Moscow’s latest nuclear drills include Yars ICBMs on the move into Russia’s forest

Russian-YARS-missiles The missiles, which soar through space and re-enter the atmosphere at Mach 25 have a range of up to 7,500 miles, enabling a strike on Europe and the US

Revelation 6:3-4 “when he opened the second seal, I heard the second living creature say, “Come!” 4 And out came another horse, bright red.

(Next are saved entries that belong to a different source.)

DFT results

Crystal	Symmetry	System	Theory	Result
rock-salt LaS	#225	-	r2SCAN+D3(BJ)	DOS near EF (about ±0.2 eV) 0.534 states/eV per atom; average Fermi velocity 7.472 10⁵ m/s
Ti2CN	P4/mmm	on the lattice of Zr2CN	r2SCAN	DOS near EF (about ±0.2 eV) 0.434 states/eV per atom; average Fermi velocity 4.763 10⁵ m/s
VS2	-	sheet	LDA	DOS near EF (about ±0.2 eV) 0.950 states/eV per atom; highest spin moment of any atom 0.008 Bohr magnetons
Ga₄Sn₃Pb	#121	-	PBEsol	DOS near EF (about ±0.2 eV) 0.493 states/eV per atom
CdIn₂GeO₆	#187	at 2.5 GPa	r2SCAN	DOS near EF (about ±0.2 eV) 0.073 states/eV per atom
PtCo₂Ni	#156	-2.4% uniaxial strain along [1-100]	PW91	DOS near EF (about ±0.2 eV) 0.899 states/eV per atom; average Fermi velocity 3.524 10⁵ m/s; spin polarisation in the vicinity of the Fermi level -62.49 %; highest spin moment of any atom 1.791 Bohr magnetons; elastic strain energy 7.226 meV/atom; longitudinal stress in uniaxial tension (+) or compression (−) -7.872 GPa
CoPdNi₂Ge₄	#6	+1.5% uniaxial strain along [100], other dimensions held	PBEsol	DOS near EF (about ±0.2 eV) 0.319 states/eV per atom; elastic strain energy 1.770 meV/atom; longitudinal stress in uniaxial tension (+) or compression (−) 3.380 GPa
RuNi₂Cu₂	#12	-	PBEsol	DOS near EF (about ±0.2 eV) 1.140 states/eV per atom; spin polarisation in the vicinity of the Fermi level -19.71 %; highest spin moment of any atom 0.925 Bohr magnetons
WHfSSe3	P3m1	-	PBE+D3(BJ)	DOS near EF (about ±0.2 eV) 0.192 states/eV per atom
TiVO₄	#65	-	WC	DOS near EF (about ±0.2 eV) 0.483 states/eV per atom; spin polarisation in the vicinity of the Fermi level 99.05 %; highest spin moment of any atom 0.843 Bohr magnetons
SrCo₂As₂	#139	-	PBE	DOS near EF (about ±0.2 eV) 0.685 states/eV per atom; spin polarisation in the vicinity of the Fermi level 29.22 %; highest spin moment of any atom 0.452 Bohr magnetons
B2 LaZn	-	-	MS2	DOS near EF (about ±0.2 eV) 0.994 states/eV per atom; average Fermi velocity 4.366 10⁵ m/s
PdSnSb₂	#160	on the lattice of NiSnSb2	PBEsol	DOS near EF (about ±0.2 eV) 0.478 states/eV per atom; average Fermi velocity 7.205 10⁵ m/s
MoIrSi	#216	-	LDA	DOS near EF (about ±0.2 eV) 0.701 states/eV per atom; average Fermi velocity 3.994 10⁵ m/s
NiSi	#194	started as wurtzite	PBE	DOS near EF (about ±0.2 eV) 0.507 states/eV per atom; average Fermi velocity 6.844 10⁵ m/s; structural energy difference relative to the P213 form 382.2 meV/atom
Ta3W3N4	P4mm	-	LDA	DOS near EF (about ±0.2 eV) 0.287 states/eV per atom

Its rider was permitted to take peace from the earth, so that people should slay one another, and he was given a great sword.

Important Takeaways:

  • Vladimir Putin’s forces are holding yet more nuclear missile drills amid an ongoing program of strategic military exercises, wheeling out terrifying intercontinental ballistic missiles in new footage released today.
  • Unsettling footage shows mobile Yars intercontinental ballistic missiles (ICBMs) being moved from hangars into forest locations in Russia’s remote Irkutsk region of Siberia for potential combat use.
  • The missiles, which soar through space and re-enter the atmosphere at Mach 25 have a range of up to 7,500 miles, enabling a strike on Europe and the US.
  • Yars missiles carry six independently targetable nuclear warheads, each with a power of more than 100 kilotons.
  • That means one Yars strike can hit six different targets with each resulting explosion some six times more powerful than the nuclear bomb dropped on Hiroshima.
  • Unlike Russia’s largest nuclear missile, the Sarmat, the Yars system is a solid fuel rocket, meaning it is easier to transport and faster to launch as it does not have to be fueled at the launch site.
  • Deputy Foreign Minister Sergei Ryabkov oversees relations with the US, which diplomats in both countries say are at their lowest point since the 1962 Cuban Missile Crisis due to a confrontation over the conflict in Ukraine.
  • He warned that if the West underestimated Moscow’s resolve, it could lead to ‘tragic and fatal’ consequences because the US and its allies were confronting a major nuclear power in Russia.